» **THE PROBLEM**
From the records below, set down exactly the lines starting with the line that contains "[r2SCAN+U] Ag2UBr6 (R-3): V/N = 32 A^3/atom" and going on through the line that contains "[r2SCAN+rVV10] tetragonal Cs₂TiI₂Cl₄". Nothing else is wanted.

[Source data]
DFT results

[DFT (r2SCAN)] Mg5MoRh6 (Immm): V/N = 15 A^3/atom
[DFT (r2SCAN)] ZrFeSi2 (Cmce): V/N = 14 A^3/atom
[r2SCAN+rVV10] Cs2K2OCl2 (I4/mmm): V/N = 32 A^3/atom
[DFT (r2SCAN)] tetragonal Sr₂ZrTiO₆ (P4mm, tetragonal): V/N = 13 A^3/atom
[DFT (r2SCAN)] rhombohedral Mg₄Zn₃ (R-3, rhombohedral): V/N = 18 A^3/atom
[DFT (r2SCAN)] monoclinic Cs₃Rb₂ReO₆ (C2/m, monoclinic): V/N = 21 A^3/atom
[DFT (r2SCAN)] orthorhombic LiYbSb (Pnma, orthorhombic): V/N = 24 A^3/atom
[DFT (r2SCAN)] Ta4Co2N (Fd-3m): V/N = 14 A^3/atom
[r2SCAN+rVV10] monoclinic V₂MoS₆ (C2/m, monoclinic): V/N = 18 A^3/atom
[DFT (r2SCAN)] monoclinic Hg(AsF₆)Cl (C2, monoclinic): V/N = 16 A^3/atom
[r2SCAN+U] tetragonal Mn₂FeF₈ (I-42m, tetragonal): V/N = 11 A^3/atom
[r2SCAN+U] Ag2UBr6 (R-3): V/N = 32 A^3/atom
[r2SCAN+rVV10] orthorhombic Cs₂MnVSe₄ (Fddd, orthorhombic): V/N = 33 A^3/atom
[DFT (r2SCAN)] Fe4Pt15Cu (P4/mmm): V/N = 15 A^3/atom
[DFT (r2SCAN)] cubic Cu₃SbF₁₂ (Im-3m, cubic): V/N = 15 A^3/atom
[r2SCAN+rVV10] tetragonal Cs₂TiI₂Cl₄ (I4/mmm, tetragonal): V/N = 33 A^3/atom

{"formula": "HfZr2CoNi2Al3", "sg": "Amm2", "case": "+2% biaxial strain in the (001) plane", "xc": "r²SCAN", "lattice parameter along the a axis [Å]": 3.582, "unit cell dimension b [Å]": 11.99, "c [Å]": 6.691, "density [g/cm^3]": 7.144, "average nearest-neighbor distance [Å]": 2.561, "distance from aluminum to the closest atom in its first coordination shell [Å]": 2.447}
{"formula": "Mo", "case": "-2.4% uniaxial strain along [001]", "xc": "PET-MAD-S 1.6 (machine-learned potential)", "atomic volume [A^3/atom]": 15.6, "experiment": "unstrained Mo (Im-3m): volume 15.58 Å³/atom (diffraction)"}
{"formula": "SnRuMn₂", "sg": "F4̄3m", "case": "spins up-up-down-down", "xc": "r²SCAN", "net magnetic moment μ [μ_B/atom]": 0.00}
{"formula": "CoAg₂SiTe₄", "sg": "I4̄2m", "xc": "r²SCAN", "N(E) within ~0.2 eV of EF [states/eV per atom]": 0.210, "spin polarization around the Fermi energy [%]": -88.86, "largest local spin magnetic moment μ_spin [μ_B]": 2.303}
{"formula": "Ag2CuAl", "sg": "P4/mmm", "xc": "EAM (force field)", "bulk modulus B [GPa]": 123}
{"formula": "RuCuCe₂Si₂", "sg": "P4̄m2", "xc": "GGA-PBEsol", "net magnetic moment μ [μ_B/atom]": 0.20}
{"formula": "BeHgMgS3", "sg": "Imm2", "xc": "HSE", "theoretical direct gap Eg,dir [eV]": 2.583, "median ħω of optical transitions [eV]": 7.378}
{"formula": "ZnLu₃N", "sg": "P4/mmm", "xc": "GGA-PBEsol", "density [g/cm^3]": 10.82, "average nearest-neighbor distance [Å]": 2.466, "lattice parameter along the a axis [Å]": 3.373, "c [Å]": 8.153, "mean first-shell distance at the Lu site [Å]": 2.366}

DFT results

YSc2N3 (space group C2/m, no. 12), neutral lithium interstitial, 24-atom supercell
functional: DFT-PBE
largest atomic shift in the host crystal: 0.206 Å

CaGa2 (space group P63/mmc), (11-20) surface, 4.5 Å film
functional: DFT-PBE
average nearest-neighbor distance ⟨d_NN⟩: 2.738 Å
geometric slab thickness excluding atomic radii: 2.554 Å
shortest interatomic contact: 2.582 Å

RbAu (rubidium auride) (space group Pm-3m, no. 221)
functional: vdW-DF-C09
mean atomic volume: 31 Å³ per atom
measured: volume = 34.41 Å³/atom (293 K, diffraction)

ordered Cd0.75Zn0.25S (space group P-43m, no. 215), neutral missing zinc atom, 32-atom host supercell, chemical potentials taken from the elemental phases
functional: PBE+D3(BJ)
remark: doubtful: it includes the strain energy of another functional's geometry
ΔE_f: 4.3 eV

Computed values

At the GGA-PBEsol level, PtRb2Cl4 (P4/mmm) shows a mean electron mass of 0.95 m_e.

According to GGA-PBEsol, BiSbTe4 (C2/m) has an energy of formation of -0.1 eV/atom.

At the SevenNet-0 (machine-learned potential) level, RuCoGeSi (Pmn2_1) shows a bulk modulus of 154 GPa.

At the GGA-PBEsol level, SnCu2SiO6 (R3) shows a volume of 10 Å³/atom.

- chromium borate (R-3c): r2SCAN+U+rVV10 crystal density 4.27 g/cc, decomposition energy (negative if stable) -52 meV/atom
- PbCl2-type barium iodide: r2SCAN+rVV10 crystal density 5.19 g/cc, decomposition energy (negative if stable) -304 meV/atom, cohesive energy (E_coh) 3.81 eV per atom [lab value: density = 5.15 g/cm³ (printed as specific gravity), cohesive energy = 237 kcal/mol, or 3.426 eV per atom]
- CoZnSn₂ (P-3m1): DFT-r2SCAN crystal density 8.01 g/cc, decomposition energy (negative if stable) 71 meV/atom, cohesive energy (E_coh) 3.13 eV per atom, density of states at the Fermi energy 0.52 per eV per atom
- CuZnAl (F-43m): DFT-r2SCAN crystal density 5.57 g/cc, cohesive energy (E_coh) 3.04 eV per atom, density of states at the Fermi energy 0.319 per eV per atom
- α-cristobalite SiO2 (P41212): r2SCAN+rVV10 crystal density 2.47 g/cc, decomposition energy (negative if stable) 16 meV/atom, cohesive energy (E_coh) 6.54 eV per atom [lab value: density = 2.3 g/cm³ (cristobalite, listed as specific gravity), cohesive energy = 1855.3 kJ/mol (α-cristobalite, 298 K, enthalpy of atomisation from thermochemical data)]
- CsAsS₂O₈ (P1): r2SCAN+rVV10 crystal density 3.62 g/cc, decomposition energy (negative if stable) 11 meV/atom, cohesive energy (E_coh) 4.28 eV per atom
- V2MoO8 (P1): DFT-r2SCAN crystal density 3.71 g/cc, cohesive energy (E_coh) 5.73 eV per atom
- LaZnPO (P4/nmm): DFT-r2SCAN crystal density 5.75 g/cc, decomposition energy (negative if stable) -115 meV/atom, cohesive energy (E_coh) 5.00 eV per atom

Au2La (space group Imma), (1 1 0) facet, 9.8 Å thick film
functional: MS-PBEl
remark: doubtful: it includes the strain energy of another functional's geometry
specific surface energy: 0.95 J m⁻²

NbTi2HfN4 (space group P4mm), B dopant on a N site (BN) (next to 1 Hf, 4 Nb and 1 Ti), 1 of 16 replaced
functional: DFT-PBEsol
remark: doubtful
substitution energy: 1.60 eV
--
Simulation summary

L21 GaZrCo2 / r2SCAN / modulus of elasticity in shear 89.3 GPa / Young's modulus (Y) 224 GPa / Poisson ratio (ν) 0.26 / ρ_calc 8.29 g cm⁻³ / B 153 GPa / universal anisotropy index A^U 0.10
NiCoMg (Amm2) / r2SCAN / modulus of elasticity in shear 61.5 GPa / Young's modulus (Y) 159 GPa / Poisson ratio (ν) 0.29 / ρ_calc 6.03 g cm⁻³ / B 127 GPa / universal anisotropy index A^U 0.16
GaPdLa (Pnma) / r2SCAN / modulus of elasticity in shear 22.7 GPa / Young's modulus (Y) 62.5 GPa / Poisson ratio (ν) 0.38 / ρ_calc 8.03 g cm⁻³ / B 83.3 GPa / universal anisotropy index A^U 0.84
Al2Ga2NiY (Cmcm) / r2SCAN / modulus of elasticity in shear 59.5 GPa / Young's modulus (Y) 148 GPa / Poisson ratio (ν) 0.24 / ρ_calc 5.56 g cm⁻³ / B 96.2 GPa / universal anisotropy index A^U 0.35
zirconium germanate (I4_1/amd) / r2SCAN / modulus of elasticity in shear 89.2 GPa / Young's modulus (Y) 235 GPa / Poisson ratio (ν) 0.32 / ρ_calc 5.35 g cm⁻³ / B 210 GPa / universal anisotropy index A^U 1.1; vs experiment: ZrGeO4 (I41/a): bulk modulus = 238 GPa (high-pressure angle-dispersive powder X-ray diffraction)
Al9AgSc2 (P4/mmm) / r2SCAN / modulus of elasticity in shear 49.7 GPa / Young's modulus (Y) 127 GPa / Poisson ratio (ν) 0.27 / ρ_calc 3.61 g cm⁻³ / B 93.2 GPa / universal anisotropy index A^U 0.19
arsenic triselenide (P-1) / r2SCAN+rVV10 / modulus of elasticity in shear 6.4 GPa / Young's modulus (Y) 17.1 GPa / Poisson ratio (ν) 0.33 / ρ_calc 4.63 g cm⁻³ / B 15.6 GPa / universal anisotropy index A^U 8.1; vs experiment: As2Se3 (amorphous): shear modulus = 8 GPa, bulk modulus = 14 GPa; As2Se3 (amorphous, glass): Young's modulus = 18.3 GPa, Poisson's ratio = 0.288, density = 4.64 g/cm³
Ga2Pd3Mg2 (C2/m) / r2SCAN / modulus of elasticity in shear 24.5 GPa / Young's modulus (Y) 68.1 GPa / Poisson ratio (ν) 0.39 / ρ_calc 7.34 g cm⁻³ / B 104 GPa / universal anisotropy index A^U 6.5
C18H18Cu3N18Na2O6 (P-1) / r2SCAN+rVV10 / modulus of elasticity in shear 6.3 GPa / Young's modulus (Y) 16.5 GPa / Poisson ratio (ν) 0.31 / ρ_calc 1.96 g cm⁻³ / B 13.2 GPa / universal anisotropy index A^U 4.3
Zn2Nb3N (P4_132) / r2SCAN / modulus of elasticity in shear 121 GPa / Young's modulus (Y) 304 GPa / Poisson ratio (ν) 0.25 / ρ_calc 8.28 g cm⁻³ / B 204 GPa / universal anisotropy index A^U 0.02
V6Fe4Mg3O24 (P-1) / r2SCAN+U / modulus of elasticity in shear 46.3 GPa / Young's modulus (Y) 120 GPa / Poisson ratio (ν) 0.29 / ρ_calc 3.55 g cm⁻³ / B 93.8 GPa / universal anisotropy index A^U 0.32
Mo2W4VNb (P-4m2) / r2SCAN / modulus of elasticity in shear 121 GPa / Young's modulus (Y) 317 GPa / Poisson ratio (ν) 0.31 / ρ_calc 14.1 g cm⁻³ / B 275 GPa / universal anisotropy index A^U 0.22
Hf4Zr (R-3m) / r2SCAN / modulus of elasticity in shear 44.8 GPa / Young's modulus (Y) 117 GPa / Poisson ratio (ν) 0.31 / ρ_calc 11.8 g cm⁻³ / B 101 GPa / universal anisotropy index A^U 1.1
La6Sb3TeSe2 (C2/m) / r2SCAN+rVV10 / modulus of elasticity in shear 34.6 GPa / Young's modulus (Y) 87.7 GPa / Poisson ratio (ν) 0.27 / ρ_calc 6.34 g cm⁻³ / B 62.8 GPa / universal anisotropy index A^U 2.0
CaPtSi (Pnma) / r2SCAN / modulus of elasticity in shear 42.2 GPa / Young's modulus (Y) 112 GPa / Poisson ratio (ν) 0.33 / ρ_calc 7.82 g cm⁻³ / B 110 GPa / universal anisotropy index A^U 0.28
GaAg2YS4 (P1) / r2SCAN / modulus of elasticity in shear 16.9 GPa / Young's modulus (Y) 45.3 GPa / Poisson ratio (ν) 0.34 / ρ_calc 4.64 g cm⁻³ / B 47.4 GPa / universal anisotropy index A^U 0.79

» **RESPONSE TO THE EXERCISE**
[r2SCAN+U] Ag2UBr6 (R-3): V/N = 32 A^3/atom
[r2SCAN+rVV10] orthorhombic Cs₂MnVSe₄ (Fddd, orthorhombic): V/N = 33 A^3/atom
[DFT (r2SCAN)] Fe4Pt15Cu (P4/mmm): V/N = 15 A^3/atom
[DFT (r2SCAN)] cubic Cu₃SbF₁₂ (Im-3m, cubic): V/N = 15 A^3/atom
[r2SCAN+rVV10] tetragonal Cs₂TiI₂Cl₄ (I4/mmm, tetragonal): V/N = 33 A^3/atom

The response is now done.